- **Work instructions**:
Across the records, how many lines contain "magnetic"? Answer with the number alone.

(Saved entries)
··········

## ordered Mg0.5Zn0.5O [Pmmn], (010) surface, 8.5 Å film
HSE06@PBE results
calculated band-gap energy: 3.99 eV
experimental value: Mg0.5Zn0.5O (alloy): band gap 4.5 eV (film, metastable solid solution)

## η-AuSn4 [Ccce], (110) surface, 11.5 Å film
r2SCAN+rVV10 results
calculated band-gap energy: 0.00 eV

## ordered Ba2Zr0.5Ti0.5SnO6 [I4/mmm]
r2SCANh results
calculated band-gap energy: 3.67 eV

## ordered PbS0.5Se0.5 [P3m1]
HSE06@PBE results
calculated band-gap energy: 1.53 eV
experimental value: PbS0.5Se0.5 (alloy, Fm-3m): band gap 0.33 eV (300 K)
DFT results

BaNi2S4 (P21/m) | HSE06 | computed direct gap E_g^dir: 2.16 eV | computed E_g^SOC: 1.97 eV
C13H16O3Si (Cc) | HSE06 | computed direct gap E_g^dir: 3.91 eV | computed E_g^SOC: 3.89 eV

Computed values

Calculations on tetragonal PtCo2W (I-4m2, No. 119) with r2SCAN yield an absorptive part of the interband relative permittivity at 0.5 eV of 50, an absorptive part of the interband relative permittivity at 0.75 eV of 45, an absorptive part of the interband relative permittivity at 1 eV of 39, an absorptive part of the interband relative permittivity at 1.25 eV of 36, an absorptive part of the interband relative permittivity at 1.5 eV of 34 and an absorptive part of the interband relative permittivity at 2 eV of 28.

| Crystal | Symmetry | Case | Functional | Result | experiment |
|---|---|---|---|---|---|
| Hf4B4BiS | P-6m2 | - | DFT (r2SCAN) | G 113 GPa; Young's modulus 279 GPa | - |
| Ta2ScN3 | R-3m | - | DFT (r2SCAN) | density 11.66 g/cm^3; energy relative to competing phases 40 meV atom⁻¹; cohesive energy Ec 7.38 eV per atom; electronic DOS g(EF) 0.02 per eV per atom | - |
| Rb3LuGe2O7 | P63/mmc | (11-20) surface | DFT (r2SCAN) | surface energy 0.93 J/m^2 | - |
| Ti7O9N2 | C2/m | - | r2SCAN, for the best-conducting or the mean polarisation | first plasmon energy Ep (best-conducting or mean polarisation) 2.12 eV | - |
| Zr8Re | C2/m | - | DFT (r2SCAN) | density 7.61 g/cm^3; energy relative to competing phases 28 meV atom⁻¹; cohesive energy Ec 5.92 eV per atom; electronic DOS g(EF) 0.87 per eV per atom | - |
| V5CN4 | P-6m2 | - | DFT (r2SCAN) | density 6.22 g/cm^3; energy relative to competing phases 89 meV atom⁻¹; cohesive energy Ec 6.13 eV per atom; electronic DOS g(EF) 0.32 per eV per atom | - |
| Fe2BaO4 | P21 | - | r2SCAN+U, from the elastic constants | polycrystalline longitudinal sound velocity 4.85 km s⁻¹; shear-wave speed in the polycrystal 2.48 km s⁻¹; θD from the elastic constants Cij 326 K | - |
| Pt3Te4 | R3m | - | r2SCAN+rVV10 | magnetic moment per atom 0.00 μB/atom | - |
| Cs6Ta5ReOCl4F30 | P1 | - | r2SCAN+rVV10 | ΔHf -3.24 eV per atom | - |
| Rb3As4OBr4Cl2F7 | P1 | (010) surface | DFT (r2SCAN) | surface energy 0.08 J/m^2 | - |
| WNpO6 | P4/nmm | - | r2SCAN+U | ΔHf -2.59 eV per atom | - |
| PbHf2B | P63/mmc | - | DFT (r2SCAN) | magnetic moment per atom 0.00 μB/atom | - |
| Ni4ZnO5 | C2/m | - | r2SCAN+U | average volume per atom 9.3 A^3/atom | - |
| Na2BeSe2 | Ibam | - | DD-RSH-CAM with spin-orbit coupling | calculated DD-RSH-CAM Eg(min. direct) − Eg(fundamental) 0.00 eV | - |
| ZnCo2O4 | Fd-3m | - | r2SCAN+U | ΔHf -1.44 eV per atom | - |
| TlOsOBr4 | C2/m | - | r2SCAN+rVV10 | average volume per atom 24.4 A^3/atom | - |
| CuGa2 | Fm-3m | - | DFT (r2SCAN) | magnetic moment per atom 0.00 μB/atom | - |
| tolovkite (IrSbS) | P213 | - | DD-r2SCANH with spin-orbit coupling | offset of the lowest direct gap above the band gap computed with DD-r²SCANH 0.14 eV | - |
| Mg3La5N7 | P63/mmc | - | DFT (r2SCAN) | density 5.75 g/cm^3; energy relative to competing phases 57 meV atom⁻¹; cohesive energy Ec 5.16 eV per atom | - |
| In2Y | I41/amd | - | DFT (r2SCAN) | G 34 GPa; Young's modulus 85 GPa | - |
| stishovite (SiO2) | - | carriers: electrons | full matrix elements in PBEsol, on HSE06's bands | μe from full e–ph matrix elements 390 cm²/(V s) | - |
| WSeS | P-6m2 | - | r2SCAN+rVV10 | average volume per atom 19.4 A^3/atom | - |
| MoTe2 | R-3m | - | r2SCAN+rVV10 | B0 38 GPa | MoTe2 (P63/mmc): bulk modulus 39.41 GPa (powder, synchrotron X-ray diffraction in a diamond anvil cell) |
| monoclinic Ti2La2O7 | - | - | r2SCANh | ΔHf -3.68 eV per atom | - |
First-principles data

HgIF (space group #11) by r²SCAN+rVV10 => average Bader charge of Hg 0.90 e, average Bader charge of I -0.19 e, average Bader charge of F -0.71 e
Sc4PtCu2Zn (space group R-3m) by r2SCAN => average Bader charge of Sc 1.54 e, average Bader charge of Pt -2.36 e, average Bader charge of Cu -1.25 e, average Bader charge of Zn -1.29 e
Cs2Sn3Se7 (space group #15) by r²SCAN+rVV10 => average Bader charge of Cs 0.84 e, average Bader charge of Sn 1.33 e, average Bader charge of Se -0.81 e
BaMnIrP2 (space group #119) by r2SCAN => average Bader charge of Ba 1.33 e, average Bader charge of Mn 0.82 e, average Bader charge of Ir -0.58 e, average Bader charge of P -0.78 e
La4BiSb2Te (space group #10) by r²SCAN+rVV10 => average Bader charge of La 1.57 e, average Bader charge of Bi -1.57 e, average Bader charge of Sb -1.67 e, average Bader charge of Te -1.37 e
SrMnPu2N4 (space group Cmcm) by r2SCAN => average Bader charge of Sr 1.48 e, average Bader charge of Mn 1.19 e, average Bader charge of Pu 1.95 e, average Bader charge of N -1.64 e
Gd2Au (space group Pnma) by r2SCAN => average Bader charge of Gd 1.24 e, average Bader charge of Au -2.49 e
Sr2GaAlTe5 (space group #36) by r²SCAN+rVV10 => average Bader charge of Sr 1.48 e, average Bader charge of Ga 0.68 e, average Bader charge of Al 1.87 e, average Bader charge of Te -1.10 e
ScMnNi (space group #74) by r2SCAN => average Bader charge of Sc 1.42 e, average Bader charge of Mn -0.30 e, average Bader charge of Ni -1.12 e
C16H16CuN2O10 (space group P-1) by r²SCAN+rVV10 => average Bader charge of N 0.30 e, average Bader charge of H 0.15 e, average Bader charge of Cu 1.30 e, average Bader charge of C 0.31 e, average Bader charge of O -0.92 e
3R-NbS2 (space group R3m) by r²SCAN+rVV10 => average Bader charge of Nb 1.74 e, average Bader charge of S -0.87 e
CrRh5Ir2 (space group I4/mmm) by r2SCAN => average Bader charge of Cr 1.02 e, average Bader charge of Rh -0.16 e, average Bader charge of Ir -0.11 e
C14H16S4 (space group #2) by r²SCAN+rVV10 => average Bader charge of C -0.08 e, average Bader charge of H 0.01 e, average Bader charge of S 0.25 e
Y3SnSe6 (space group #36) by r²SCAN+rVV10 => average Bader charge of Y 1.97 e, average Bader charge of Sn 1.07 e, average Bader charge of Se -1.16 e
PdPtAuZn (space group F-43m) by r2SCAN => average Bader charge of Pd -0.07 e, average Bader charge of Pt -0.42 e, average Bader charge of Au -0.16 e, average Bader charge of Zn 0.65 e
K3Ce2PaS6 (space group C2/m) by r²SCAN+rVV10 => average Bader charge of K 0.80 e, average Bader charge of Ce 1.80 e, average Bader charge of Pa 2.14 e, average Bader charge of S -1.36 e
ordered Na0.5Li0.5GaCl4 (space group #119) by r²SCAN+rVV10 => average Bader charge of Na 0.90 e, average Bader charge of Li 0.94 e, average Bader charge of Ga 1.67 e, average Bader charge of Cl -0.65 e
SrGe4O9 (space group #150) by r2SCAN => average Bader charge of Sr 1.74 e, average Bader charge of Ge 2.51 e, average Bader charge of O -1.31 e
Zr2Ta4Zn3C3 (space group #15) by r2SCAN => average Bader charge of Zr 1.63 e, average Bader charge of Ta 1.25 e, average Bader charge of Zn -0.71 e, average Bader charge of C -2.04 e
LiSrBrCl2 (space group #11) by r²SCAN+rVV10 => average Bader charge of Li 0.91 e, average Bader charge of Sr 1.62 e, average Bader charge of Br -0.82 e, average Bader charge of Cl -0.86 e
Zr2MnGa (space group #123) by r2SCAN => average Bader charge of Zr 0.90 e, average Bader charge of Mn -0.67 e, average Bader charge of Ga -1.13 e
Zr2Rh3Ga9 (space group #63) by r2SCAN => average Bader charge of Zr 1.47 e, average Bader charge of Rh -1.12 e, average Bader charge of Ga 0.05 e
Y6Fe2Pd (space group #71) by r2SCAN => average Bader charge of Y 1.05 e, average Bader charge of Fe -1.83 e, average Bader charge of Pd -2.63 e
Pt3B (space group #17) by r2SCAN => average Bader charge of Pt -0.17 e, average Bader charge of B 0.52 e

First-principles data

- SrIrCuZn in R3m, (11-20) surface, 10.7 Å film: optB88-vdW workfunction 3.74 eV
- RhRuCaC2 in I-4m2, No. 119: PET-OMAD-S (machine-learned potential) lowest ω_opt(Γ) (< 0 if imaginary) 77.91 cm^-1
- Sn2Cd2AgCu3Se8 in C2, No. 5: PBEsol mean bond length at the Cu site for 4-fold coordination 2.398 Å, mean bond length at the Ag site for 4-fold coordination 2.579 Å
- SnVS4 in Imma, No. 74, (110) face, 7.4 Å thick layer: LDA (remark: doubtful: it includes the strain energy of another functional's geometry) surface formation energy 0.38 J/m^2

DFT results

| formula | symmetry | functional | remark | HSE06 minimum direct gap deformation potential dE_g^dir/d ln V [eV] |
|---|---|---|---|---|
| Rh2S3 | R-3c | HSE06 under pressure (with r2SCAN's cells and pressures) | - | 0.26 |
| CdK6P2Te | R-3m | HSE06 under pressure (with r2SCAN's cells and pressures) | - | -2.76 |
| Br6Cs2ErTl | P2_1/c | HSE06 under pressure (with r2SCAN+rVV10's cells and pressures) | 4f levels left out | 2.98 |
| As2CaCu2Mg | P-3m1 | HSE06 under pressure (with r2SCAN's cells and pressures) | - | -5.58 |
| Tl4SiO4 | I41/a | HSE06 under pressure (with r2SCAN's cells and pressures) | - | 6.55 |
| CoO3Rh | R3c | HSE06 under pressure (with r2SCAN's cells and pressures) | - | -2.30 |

··········

- **Answer section**:
3